KoModernBERT-base-mlm

This model is a fine-tuned version of answerdotai/ModernBERT-base

  • Flash-Attention 2
  • StabelAdamW
  • Unpadding & Sequence Packing

Example Use

from transformers import AutoTokenizer, AutoModelForMaskedLM
from huggingface_hub import HfApi, login
with open('./api_key/HGF_TOKEN.txt', 'r') as hgf:
    login(token=hgf.read())
api = HfApi()

model_id = "x2bee/KoModernBERT-base-mlm-v01"
tokenizer = AutoTokenizer.from_pretrained(model_id)
model = AutoModelForMaskedLM.from_pretrained(model_id).to("cuda")

def modern_bert_convert_with_multiple_masks(text: str, top_k: int = 1, select_method:str = "Logit") -> str:
    if "[MASK]" not in text:
        raise ValueError("MLM Model should include '[MASK]' in the sentence")

    while "[MASK]" in text:
        inputs = tokenizer(text, return_tensors="pt").to("cuda")
        outputs = model(**inputs)

        input_ids = inputs["input_ids"][0].tolist()
        mask_indices = [i for i, token_id in enumerate(input_ids) if token_id == tokenizer.mask_token_id]

        current_mask_index = mask_indices[0]

        logits = outputs.logits[0, current_mask_index]

        top_k_tokens = logits.topk(top_k).indices.tolist()
        top_k_logits, top_k_indices = logits.topk(top_k)
        
        if select_method == "Logit":
            probabilities = torch.softmax(top_k_logits, dim=0).tolist()
            predicted_token_id = random.choices(top_k_indices.tolist(), weights=probabilities, k=1)[0]
            predicted_token = tokenizer.decode([predicted_token_id]).strip()
            
        elif select_method == "Random":
            predicted_token_id = random.choice(top_k_tokens)
            predicted_token = tokenizer.decode([predicted_token_id]).strip()
            
        elif select_method == "Best":
            predicted_token_id = top_k_tokens[0]
            predicted_token = tokenizer.decode([predicted_token_id]).strip()
            
        else:
            raise ValueError("select_method should be one of ['Logit', 'Random', 'Best']")

        text = text.replace("[MASK]", predicted_token, 1)

        print(f"Predicted: {predicted_token} | Current text: {text}")

● Task description
Name the model that the source extract on KoModernBERT-base-mlm says it was fine-tuned from.

● Provided material
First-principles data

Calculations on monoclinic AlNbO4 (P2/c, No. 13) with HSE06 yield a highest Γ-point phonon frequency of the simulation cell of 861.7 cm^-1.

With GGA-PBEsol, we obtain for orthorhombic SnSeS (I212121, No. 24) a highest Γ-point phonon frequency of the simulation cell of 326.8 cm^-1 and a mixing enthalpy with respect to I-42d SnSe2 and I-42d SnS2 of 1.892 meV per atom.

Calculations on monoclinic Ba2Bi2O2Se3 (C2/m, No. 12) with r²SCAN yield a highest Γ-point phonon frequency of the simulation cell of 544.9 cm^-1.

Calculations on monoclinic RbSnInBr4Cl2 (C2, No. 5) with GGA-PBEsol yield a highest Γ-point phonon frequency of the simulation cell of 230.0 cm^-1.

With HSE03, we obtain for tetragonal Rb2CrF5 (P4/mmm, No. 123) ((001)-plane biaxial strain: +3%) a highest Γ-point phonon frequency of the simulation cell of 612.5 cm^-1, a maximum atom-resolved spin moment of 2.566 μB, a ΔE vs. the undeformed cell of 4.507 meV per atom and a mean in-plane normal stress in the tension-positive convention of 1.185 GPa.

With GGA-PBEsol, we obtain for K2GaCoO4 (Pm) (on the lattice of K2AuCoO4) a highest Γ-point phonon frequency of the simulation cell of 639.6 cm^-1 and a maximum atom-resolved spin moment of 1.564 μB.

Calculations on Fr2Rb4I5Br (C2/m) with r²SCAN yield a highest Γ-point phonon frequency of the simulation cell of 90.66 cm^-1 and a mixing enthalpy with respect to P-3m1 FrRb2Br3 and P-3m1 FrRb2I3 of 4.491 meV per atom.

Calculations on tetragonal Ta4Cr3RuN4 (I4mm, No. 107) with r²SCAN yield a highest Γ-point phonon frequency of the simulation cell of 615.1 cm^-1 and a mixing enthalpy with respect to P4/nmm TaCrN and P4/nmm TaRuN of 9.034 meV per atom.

● Answer box
answerdotai/ModernBERT-base